> **Exercise**:
Return only the final portion of the entries: the line with "4.93 eV | - |" and every line after it, each one exact.
(Beginning of Entries shown)
First-principles data

| Crystal | Space group | Functional | Result | observed |
|---|---|---|---|---|
| Cu2GeS3TeZn | Cm, #8 | HSE06 hybrid DFT | theoretical lowest direct bandgap 1.13 eV; theoretical SOC-corrected band gap 1.11 eV | - |
| Cs3F6Y | I4/mmm, #139 | HSE06 hybrid DFT | theoretical lowest direct bandgap 7.32 eV | - |
| CsNa2P | Pmmn, #59 | HSE06 hybrid DFT | theoretical lowest direct bandgap 1.08 eV | - |
| Se4TeZn5 | I-4, #82 | r2SCAN meta-GGA | theoretical lowest direct bandgap 1.80 eV | - |
| PbGe(BO3)2 | R-3 | HSE06 hybrid DFT | theoretical lowest direct bandgap 6.03 eV; theoretical SOC-corrected band gap 5.18 eV | - |
| Al2O11Te4 | Pc, #7 | HSE06 hybrid DFT | theoretical lowest direct bandgap 4.19 eV; theoretical SOC-corrected band gap 4.05 eV; mass density 5.02 g/cm^3; E_hull (compound itself excluded from the hull) 0 meV atom⁻¹ | - |
| Ga3InSe4 | P63mc, #186 | HSE06 hybrid DFT | theoretical lowest direct bandgap 1.67 eV | - |
| Fe3O4 | Imma | r2SCAN+U | theoretical lowest direct bandgap 0.58 eV | - |
| Zn3V2O8 | Cmce | r2SCANh | theoretical lowest direct bandgap 4.12 eV; mass density 4.94 g/cm^3; E_hull (compound itself excluded from the hull) 1 meV atom⁻¹ | band gap = 2.96 eV (powder, UV-vis absorption edge with integrating sphere), density = 5000 kg/m³ |
| BaCl2F2Pb | P4mm, #99 | HSE06 hybrid DFT | theoretical lowest direct bandgap 5.35 eV | - |
| magnesium tantalate (MgTa2O6) | Pnma, #62 | HSEsol | theoretical lowest direct bandgap 5.29 eV; mass density 7.95 g/cm^3; E_hull (compound itself excluded from the hull) 62 meV atom⁻¹ | MgTa2O6 (P42/mnm): optical gap = 4.28 eV (at an unstated temperature, from the absorption edge in transmission, on a single crystal) |
| Mg2O3Zn | Cmc21, #36 | HSE06 hybrid DFT | theoretical lowest direct bandgap 4.30 eV | - |
| W2TeS3 | P3m1 | HSE06 hybrid DFT | theoretical lowest direct bandgap 1.44 eV | - |
| Li2FeSiO4 | Pmn21 | r2SCANh | theoretical lowest direct bandgap 2.91 eV; mass density 3.31 g/cm^3; E_hull (compound itself excluded from the hull) -2 meV atom⁻¹ | - |
| barium nickel tungstate (Ba2NiWO6) | Fm-3m, #225 | HSE06 hybrid DFT | theoretical lowest direct bandgap 4.72 eV; mass density 7.76 g/cm^3; E_hull (compound itself excluded from the hull) -23 meV atom⁻¹ | band gap = 3.2 eV (powder, UV-visible diffuse reflectance) |
| rock-salt strontium oxide | - | r2SCANh | theoretical lowest direct bandgap 4.69 eV; mass density 5.03 g/cm^3 | smallest direct gap = 5.79 eV (NaCl type, single crystal, 2 K, direct gap at X point), density = 4.99 g/cm³ (rock salt, 300 K, X-ray density) |
| CdIn2GeAs4 | I-42m | HSE06 hybrid DFT | theoretical lowest direct bandgap 0.47 eV; theoretical SOC-corrected band gap 0.38 eV | - |
| CrO6ScTe | P-31c, #163 | HSE06 hybrid DFT | theoretical lowest direct bandgap 4.20 eV; theoretical SOC-corrected band gap 4.09 eV | - |
| AgCsN2O6 | C2/m, #12 | HSE06 hybrid DFT | theoretical lowest direct bandgap 4.51 eV | - |
| Ba6S8Zr | Fm-3m, #225 | HSE06 hybrid DFT | theoretical lowest direct bandgap 3.17 eV; theoretical SOC-corrected band gap 3.13 eV; mass density 3.94 g/cm^3; E_hull (compound itself excluded from the hull) 18 meV atom⁻¹ | - |
| Ba6O8Th | Fm-3m, #225 | HSE06 hybrid DFT | theoretical lowest direct bandgap 4.07 eV; theoretical SOC-corrected band gap 3.83 eV; mass density 5.97 g/cm^3; E_hull (compound itself excluded from the hull) 21 meV atom⁻¹ | - |
| Sr3Ta2O8 | R-3m | r2SCANh | theoretical lowest direct bandgap 5.70 eV; mass density 6.14 g/cm^3; E_hull (compound itself excluded from the hull) 100 meV atom⁻¹ | - |
| BeAl2S4 | I-4 | HSE06 hybrid DFT | theoretical lowest direct bandgap 3.96 eV | - |
| magnesioferrite (magnesium ferrite) | - | r2SCAN meta-GGA | theoretical lowest direct bandgap 1.45 eV | - |
| GeS4Tl4 | Cc, #9 | HSE06 hybrid DFT | theoretical lowest direct bandgap 2.47 eV | - |
| K2CuSb | Cmcm | HSE06 hybrid DFT | theoretical lowest direct bandgap 1.98 eV | - |
| Ba4In2Te2Se5 | Imm2 | HSE06 hybrid DFT | theoretical lowest direct bandgap 2.26 eV | - |
| LuO9Ta3 | P21/m, #11 | HSE06 hybrid DFT | theoretical lowest direct bandgap 5.11 eV; theoretical SOC-corrected band gap 4.93 eV | - |
| scheelite-type ScVO4 | I41/a | r2SCAN meta-GGA | theoretical lowest direct bandgap 2.77 eV | ScVO4 (I41/amd): optical gap = 3.49 eV (77 K, lowest band of the luminescence excitation spectrum) |
| AgAsIn2S2 | I-4m2, #119 | HSE06 hybrid DFT | theoretical lowest direct bandgap 0.80 eV; mass density 5.07 g/cm^3; E_hull (compound itself excluded from the hull) 27 meV atom⁻¹ | - |
| K5AuCl4 | C2/m | HSE06 hybrid DFT | theoretical lowest direct bandgap 3.96 eV | - |
| rhombohedral yttrium oxyfluoride | - | HSE06 hybrid DFT | theoretical lowest direct bandgap 6.66 eV | band gap = 7.2 eV (powder) |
(End of Entries shown)
> **Written response**:
| LuO9Ta3 | P21/m, #11 | HSE06 hybrid DFT | theoretical lowest direct bandgap 5.11 eV; theoretical SOC-corrected band gap 4.93 eV | - |
| scheelite-type ScVO4 | I41/a | r2SCAN meta-GGA | theoretical lowest direct bandgap 2.77 eV | ScVO4 (I41/amd): optical gap = 3.49 eV (77 K, lowest band of the luminescence excitation spectrum) |
| AgAsIn2S2 | I-4m2, #119 | HSE06 hybrid DFT | theoretical lowest direct bandgap 0.80 eV; mass density 5.07 g/cm^3; E_hull (compound itself excluded from the hull) 27 meV atom⁻¹ | - |
| K5AuCl4 | C2/m | HSE06 hybrid DFT | theoretical lowest direct bandgap 3.96 eV | - |
| rhombohedral yttrium oxyfluoride | - | HSE06 hybrid DFT | theoretical lowest direct bandgap 6.66 eV | band gap = 7.2 eV (powder) |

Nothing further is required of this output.